DESCRIPTION OF THE TASK: Print the records below exactly; all of them are needed.

DATA FOR PROCESSING:

════════

Simulation summary

- Ca3SeO6 (R-3): HSE06 theoretical band gap 4.9 eV
- GaAlBN3 (Imm2, orthorhombic): PBEsol mean electron effective mass 0.42 electron masses
- NaLuRuH6 (F-43m, cubic): PBEsol formation energy -0.5 eV per atom
- HfN (P63/mmc): r2SCAN (remark: doubtful: two programs disagree under PBEsol) volume 12 Å³ per atom [lab value: HfN (Fm-3m): volume 11.53 Å³/atom (diffraction)]
- BeZnI2Br2 (C2, monoclinic): HSE06+D3 density 3.825 g/cm³, mean distance to the nearest neighbour 2.316 Å, lattice constant a 8.529 Å, lattice constant b 11.27 Å, lattice constant c 6.079 Å, β of the conventional cell 133.5 °
- CsPbTlCl6 (P312, trigonal), +2% (11-20) biaxial strain, out-of-plane dimension fixed: PBEsol energy relative to the unstrained cell 2.206 meV/atom, mean in-plane stress, positive in tension 0.454 GPa
- Si2CN4 (Aea2, orthorhombic), -2.4% [100] uniaxial strain: r2SCAN (remark: without LO-TO splitting) highest zone-center phonon frequency 2334 cm⁻¹
- TlCdRhF6 (P312, trigonal): LDA (remark: doubtful: it includes the strain energy of another functional's geometry) formation energy -1.9 eV per atom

════════

OUTPUT BELOW:
Simulation summary

- Ca3SeO6 (R-3): HSE06 theoretical band gap 4.9 eV
- GaAlBN3 (Imm2, orthorhombic): PBEsol mean electron effective mass 0.42 electron masses
- NaLuRuH6 (F-43m, cubic): PBEsol formation energy -0.5 eV per atom
- HfN (P63/mmc): r2SCAN (remark: doubtful: two programs disagree under PBEsol) volume 12 Å³ per atom [lab value: HfN (Fm-3m): volume 11.53 Å³/atom (diffraction)]
- BeZnI2Br2 (C2, monoclinic): HSE06+D3 density 3.825 g/cm³, mean distance to the nearest neighbour 2.316 Å, lattice constant a 8.529 Å, lattice constant b 11.27 Å, lattice constant c 6.079 Å, β of the conventional cell 133.5 °
- CsPbTlCl6 (P312, trigonal), +2% (11-20) biaxial strain, out-of-plane dimension fixed: PBEsol energy relative to the unstrained cell 2.206 meV/atom, mean in-plane stress, positive in tension 0.454 GPa
- Si2CN4 (Aea2, orthorhombic), -2.4% [100] uniaxial strain: r2SCAN (remark: without LO-TO splitting) highest zone-center phonon frequency 2334 cm⁻¹
- TlCdRhF6 (P312, trigonal): LDA (remark: doubtful: it includes the strain energy of another functional's geometry) formation energy -1.9 eV per atom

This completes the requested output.